Copy, word for word, the lines of the entries below between the one with "Ca3PN (Pnma) by" and the one with "[HSE] Na4AgI5 (space", inclusive, and leave out everything else.

• • • • • • •

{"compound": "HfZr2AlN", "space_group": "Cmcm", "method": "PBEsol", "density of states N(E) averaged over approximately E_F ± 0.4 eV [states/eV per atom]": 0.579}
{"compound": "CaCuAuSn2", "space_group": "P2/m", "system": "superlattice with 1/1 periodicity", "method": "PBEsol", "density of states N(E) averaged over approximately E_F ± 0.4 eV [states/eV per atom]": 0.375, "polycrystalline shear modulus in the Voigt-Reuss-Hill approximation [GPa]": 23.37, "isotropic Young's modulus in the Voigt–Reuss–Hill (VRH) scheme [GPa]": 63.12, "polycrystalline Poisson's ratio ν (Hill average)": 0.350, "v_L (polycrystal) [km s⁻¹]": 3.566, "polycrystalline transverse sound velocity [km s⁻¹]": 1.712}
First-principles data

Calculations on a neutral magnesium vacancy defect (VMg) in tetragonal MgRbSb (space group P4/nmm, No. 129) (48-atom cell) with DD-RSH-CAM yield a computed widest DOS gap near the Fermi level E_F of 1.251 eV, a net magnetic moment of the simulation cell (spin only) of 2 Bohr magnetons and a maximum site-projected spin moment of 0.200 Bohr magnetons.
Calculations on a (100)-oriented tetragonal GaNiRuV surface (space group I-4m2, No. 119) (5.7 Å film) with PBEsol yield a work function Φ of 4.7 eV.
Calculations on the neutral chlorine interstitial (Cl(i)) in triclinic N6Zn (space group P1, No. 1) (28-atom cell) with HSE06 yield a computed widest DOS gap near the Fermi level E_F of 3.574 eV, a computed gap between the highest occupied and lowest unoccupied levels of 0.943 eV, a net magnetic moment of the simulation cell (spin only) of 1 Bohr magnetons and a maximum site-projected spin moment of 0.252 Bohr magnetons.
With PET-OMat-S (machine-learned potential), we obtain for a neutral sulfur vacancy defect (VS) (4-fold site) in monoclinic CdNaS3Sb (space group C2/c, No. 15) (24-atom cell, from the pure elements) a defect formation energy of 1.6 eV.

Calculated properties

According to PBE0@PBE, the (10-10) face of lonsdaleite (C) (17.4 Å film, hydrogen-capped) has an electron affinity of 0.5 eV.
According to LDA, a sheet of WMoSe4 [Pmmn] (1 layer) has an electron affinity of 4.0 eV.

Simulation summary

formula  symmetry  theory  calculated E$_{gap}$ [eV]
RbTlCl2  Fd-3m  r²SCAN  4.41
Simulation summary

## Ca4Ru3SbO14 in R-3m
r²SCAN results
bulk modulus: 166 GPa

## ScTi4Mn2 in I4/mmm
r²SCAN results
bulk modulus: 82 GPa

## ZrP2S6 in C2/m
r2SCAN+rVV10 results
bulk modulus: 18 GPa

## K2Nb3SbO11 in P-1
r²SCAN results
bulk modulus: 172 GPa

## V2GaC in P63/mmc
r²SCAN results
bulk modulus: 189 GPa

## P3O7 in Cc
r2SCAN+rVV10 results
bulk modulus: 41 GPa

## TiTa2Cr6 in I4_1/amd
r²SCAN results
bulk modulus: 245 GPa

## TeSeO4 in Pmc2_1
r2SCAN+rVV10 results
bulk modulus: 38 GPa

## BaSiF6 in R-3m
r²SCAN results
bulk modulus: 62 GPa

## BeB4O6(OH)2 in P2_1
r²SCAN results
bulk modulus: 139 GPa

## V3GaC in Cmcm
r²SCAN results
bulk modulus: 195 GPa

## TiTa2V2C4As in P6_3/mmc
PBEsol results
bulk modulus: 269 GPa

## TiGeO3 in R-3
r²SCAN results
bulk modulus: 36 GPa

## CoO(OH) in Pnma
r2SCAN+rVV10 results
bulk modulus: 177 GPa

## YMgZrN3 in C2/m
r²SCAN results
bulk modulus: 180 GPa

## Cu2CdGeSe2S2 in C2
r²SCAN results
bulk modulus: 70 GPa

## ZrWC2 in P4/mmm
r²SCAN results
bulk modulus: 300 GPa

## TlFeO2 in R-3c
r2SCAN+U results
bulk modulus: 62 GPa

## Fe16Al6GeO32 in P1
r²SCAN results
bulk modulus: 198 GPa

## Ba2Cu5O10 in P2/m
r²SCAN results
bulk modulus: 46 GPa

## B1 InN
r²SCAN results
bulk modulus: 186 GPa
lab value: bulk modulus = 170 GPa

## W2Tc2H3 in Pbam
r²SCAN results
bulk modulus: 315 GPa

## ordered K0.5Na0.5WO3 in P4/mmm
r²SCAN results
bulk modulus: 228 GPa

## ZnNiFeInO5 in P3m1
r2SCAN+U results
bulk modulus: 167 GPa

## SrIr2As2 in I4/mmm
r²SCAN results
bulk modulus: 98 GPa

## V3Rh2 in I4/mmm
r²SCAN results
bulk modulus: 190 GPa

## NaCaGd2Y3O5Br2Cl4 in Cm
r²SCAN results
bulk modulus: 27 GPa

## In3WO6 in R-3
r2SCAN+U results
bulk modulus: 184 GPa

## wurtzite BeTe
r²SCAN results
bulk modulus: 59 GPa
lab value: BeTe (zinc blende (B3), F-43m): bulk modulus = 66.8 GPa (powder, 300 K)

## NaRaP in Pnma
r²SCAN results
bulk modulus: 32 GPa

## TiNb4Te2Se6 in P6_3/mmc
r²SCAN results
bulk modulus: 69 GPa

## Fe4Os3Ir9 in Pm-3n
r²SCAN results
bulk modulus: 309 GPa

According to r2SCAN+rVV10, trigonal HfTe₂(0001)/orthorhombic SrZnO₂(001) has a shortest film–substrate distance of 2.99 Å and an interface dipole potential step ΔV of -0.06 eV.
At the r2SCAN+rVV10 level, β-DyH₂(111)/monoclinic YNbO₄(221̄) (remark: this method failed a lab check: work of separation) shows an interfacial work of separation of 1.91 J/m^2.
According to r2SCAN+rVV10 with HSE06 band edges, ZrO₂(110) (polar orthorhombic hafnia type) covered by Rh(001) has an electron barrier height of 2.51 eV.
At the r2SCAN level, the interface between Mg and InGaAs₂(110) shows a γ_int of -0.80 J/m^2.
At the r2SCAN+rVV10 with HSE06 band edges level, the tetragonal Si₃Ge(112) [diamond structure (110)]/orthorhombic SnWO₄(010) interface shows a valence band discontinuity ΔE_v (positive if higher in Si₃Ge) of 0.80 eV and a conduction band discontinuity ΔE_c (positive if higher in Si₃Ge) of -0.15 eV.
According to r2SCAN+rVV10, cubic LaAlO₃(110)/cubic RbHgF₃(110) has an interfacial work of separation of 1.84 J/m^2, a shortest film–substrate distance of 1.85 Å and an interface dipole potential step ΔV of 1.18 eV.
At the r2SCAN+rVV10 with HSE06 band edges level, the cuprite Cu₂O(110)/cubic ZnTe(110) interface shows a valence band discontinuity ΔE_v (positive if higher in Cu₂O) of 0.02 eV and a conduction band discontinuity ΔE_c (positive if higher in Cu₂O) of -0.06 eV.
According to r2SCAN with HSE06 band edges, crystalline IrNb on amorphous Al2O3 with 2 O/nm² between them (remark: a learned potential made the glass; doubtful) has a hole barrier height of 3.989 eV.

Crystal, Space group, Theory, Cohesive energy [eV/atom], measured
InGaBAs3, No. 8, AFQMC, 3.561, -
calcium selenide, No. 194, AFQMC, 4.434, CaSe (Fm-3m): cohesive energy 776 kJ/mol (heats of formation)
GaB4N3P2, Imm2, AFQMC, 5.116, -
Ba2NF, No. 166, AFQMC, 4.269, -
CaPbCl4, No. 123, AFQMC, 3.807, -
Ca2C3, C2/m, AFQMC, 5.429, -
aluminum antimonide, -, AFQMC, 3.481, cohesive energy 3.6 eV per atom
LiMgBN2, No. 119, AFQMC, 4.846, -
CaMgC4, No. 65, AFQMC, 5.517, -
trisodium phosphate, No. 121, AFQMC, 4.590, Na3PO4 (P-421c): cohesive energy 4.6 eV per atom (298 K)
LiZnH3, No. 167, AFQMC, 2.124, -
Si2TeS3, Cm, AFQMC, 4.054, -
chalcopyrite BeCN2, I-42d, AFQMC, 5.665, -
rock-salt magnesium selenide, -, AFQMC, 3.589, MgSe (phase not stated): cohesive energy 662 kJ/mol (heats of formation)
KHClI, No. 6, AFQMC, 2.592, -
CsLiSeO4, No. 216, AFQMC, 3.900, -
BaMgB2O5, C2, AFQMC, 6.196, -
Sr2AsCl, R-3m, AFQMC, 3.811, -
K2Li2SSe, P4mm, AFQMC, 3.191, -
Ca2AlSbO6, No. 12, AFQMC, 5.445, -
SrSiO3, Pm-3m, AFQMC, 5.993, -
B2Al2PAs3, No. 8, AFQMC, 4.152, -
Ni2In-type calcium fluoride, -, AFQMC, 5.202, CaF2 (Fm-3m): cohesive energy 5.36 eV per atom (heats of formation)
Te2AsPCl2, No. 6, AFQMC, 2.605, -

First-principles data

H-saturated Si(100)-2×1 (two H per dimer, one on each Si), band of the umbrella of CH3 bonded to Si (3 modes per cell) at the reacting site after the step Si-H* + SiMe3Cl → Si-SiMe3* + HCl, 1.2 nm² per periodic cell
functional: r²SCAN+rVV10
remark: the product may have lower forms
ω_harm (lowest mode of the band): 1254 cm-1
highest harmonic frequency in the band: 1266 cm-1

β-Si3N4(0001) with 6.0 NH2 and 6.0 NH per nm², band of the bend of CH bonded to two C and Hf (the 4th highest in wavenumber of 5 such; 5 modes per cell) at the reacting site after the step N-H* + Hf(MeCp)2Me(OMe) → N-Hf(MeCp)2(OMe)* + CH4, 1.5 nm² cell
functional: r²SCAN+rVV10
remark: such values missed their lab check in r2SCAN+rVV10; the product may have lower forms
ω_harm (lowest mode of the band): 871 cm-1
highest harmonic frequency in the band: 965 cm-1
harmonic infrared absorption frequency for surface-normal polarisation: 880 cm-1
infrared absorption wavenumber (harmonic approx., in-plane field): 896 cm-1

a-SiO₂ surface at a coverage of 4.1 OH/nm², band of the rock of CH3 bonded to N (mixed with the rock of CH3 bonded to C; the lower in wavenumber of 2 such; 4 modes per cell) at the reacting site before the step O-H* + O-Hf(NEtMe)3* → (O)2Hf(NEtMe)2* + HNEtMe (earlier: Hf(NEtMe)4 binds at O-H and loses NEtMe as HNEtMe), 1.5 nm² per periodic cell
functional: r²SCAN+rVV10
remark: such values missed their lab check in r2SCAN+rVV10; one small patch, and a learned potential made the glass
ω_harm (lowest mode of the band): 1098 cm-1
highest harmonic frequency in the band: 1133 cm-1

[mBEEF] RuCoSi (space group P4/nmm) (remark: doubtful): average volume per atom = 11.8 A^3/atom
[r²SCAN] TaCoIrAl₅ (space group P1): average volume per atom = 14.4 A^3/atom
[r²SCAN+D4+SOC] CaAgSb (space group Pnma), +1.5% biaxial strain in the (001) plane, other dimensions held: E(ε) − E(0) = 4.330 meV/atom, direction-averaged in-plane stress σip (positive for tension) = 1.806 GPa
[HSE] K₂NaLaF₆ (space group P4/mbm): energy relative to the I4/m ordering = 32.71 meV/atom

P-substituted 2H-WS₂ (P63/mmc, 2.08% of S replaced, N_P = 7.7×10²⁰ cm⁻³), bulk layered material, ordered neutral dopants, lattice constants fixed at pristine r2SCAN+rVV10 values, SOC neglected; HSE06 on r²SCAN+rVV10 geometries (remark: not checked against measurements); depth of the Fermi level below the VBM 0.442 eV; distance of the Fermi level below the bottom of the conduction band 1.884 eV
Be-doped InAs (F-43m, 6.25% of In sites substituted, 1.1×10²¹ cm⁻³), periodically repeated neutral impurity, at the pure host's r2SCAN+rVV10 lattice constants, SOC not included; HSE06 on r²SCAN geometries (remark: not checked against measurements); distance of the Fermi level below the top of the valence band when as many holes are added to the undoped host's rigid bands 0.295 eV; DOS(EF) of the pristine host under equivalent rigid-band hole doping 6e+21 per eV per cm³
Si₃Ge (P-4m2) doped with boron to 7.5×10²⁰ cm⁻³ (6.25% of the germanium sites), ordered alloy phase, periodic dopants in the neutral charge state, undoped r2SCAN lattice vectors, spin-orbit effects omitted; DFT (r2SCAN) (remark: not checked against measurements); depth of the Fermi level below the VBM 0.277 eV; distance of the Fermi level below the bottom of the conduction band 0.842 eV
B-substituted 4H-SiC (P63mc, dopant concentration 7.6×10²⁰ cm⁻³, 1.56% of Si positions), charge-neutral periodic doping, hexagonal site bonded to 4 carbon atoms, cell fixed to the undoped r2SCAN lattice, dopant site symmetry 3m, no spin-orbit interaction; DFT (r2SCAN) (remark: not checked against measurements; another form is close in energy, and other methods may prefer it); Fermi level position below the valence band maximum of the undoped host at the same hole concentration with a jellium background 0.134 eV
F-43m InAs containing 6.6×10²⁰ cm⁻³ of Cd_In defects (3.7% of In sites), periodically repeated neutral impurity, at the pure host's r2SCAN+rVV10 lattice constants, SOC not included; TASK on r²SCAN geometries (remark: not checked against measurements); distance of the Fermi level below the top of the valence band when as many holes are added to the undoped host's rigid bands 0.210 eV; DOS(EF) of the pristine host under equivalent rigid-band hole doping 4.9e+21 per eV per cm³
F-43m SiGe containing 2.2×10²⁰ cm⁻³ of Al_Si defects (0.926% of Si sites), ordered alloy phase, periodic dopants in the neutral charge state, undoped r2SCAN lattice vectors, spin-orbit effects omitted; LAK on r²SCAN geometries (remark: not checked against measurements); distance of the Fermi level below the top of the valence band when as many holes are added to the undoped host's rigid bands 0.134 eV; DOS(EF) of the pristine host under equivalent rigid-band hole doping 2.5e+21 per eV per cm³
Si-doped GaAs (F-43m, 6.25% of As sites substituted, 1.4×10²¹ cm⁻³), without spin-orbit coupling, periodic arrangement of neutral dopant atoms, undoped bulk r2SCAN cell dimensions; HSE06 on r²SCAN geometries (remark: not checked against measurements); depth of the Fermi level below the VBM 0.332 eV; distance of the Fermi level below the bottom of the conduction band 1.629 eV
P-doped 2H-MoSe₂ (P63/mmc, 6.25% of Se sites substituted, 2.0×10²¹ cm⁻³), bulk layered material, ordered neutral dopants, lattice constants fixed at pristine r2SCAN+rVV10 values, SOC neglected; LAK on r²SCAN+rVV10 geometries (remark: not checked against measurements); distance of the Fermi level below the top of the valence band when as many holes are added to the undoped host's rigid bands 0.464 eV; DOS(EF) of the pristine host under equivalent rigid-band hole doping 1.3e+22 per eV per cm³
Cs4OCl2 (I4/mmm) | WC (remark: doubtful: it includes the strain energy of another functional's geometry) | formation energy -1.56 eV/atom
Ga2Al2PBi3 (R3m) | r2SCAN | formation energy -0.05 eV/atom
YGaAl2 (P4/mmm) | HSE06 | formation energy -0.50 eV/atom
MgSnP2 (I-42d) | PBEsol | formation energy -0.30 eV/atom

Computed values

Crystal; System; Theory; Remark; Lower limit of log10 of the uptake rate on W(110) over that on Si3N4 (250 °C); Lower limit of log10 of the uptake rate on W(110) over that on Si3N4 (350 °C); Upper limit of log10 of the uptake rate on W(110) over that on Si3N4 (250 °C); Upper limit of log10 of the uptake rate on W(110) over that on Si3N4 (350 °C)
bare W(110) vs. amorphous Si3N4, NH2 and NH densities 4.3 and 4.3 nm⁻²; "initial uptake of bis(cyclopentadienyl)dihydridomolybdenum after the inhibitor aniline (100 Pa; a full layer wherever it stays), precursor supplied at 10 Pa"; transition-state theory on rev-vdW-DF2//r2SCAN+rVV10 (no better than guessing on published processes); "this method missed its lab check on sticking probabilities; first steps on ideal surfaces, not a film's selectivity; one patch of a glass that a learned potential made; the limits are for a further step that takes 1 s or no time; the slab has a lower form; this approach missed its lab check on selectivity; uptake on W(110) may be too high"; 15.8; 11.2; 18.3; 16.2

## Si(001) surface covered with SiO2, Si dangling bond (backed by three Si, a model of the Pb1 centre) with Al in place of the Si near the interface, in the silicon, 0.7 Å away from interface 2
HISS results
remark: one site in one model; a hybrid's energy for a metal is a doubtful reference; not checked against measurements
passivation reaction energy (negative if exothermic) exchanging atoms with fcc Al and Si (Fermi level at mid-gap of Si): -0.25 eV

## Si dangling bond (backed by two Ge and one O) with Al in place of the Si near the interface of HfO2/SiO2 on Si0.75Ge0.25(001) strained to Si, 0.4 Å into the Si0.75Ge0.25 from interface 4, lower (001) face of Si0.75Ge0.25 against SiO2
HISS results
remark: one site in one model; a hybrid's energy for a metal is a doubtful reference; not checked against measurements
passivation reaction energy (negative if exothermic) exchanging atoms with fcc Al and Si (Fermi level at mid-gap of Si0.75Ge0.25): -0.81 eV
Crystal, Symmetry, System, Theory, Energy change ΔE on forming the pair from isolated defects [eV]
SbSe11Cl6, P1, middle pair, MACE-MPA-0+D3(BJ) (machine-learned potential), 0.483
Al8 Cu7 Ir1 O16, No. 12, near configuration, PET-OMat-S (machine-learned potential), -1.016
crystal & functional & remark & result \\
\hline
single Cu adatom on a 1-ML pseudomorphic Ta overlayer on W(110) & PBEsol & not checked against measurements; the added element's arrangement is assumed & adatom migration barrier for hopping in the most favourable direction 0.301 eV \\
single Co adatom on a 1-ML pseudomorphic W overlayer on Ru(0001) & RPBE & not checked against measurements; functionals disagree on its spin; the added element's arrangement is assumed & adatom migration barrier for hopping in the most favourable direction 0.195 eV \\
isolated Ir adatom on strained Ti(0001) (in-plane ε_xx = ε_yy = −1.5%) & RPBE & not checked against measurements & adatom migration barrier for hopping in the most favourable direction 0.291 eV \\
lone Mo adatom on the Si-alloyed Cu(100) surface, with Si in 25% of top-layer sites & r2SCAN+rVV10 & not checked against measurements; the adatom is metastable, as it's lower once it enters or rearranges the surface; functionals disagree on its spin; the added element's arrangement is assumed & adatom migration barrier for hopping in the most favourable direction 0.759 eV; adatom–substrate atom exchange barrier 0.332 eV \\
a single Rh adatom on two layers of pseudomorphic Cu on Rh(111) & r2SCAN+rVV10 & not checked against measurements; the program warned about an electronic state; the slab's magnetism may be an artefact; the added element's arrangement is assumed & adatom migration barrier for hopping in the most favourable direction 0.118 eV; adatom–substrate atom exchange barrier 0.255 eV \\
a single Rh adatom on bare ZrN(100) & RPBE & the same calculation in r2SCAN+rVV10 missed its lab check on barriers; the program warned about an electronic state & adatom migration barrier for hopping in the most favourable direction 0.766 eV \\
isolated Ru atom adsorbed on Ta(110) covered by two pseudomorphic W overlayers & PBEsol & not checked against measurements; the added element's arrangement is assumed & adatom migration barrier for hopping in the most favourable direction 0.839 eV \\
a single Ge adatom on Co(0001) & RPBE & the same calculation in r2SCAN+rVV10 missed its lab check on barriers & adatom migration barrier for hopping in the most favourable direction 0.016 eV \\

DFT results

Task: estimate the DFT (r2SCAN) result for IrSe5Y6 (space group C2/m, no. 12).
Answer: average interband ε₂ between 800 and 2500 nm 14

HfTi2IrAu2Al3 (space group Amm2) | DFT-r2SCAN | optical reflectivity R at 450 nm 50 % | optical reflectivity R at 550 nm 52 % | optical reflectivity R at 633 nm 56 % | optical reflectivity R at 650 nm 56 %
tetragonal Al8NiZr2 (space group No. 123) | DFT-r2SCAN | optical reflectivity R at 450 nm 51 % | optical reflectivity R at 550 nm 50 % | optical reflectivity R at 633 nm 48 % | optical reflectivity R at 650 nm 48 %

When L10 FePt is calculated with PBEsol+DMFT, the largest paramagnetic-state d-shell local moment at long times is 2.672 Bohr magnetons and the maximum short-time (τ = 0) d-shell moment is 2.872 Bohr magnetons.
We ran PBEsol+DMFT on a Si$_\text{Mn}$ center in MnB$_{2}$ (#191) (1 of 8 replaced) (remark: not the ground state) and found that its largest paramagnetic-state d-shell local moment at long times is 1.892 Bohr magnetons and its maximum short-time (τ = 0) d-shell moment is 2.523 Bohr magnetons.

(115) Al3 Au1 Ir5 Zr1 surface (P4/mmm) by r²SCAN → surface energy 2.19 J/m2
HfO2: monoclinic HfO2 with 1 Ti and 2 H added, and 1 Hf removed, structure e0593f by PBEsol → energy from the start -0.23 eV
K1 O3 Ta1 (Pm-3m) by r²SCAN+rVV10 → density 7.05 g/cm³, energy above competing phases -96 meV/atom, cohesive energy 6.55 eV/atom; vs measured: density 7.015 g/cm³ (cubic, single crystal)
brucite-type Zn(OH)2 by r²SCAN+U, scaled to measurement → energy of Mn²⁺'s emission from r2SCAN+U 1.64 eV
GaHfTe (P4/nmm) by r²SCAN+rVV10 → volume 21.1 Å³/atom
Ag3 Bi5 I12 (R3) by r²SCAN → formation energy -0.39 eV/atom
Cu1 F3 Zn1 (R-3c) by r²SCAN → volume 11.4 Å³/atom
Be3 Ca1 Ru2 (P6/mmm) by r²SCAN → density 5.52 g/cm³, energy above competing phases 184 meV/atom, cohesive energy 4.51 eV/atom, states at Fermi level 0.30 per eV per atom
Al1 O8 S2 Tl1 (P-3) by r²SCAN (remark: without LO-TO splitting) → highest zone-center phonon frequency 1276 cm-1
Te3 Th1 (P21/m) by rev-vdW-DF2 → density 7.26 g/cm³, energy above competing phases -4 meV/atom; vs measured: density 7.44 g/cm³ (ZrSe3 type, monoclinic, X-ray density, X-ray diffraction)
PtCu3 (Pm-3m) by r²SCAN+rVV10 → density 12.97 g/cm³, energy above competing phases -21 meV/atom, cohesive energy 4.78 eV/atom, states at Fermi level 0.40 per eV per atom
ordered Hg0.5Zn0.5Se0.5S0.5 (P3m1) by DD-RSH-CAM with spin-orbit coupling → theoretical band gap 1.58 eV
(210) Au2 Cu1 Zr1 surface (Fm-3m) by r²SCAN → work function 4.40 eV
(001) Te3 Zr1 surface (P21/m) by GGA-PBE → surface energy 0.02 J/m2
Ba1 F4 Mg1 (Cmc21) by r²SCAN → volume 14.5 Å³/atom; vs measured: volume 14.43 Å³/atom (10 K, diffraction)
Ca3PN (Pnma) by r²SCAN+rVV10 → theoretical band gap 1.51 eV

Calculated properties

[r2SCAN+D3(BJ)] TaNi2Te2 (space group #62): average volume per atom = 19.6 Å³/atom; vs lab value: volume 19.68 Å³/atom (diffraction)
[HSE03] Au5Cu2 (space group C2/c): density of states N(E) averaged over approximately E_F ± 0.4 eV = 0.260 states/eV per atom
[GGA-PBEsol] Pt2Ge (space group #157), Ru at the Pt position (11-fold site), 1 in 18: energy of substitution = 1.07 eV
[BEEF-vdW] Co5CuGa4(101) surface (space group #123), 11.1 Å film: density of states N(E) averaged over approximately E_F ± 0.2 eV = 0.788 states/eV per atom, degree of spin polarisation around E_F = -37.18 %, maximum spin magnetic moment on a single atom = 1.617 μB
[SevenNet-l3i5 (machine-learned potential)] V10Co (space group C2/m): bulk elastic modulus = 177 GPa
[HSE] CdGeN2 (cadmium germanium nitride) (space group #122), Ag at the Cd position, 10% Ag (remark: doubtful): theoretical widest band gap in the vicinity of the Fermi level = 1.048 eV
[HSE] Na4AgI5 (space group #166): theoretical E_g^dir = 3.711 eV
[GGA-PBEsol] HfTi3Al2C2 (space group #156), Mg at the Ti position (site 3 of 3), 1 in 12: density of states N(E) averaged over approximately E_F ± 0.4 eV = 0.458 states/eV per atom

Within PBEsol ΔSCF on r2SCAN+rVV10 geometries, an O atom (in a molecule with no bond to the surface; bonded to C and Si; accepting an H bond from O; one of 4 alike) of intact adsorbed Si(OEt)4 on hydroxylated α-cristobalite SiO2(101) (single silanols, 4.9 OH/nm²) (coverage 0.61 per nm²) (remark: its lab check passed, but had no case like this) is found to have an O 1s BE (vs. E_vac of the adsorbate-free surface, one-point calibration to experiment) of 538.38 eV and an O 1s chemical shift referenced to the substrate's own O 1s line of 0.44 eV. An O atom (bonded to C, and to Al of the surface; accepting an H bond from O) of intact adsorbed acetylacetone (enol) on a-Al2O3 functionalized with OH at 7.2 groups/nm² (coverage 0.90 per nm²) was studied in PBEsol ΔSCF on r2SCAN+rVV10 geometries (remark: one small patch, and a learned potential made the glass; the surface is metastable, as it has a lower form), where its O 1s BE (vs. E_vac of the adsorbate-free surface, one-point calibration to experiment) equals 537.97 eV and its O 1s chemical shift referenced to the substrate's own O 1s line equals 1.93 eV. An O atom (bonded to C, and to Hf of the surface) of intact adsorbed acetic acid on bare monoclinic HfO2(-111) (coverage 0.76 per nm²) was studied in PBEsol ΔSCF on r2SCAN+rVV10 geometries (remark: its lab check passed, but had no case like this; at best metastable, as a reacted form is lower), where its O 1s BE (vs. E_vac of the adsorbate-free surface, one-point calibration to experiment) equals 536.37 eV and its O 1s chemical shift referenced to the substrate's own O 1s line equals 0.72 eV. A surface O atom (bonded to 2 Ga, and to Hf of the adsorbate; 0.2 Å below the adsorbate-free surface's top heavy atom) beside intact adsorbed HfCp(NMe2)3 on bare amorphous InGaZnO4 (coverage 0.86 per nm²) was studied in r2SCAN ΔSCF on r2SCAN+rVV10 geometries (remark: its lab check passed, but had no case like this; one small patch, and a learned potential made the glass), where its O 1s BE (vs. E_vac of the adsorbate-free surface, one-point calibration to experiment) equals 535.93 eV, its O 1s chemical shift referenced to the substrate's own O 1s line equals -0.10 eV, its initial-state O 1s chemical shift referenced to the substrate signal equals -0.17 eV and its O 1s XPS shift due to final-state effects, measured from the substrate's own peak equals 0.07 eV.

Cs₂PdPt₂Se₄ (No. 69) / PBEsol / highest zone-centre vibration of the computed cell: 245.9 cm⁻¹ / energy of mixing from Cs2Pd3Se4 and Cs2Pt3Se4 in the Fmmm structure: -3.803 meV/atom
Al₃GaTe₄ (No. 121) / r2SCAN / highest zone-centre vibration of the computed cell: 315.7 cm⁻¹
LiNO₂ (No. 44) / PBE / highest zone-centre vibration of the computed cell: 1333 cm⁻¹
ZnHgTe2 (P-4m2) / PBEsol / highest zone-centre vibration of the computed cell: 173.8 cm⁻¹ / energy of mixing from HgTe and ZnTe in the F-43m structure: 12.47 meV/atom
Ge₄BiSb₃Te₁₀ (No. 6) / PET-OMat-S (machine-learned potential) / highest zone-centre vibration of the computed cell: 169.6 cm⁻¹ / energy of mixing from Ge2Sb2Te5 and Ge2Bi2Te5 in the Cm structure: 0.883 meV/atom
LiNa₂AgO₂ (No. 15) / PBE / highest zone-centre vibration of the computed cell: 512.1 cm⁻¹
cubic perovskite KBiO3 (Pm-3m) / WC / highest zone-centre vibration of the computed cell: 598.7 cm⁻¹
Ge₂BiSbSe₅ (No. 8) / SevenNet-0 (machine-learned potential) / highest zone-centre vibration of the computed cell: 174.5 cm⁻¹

• • • • • • •

## ANSWER TO THE PROBLEM
Ca3PN (Pnma) by r²SCAN+rVV10 → theoretical band gap 1.51 eV

Calculated properties

[r2SCAN+D3(BJ)] TaNi2Te2 (space group #62): average volume per atom = 19.6 Å³/atom; vs lab value: volume 19.68 Å³/atom (diffraction)
[HSE03] Au5Cu2 (space group C2/c): density of states N(E) averaged over approximately E_F ± 0.4 eV = 0.260 states/eV per atom
[GGA-PBEsol] Pt2Ge (space group #157), Ru at the Pt position (11-fold site), 1 in 18: energy of substitution = 1.07 eV
[BEEF-vdW] Co5CuGa4(101) surface (space group #123), 11.1 Å film: density of states N(E) averaged over approximately E_F ± 0.2 eV = 0.788 states/eV per atom, degree of spin polarisation around E_F = -37.18 %, maximum spin magnetic moment on a single atom = 1.617 μB
[SevenNet-l3i5 (machine-learned potential)] V10Co (space group C2/m): bulk elastic modulus = 177 GPa
[HSE] CdGeN2 (cadmium germanium nitride) (space group #122), Ag at the Cd position, 10% Ag (remark: doubtful): theoretical widest band gap in the vicinity of the Fermi level = 1.048 eV
[HSE] Na4AgI5 (space group #166): theoretical E_g^dir = 3.711 eV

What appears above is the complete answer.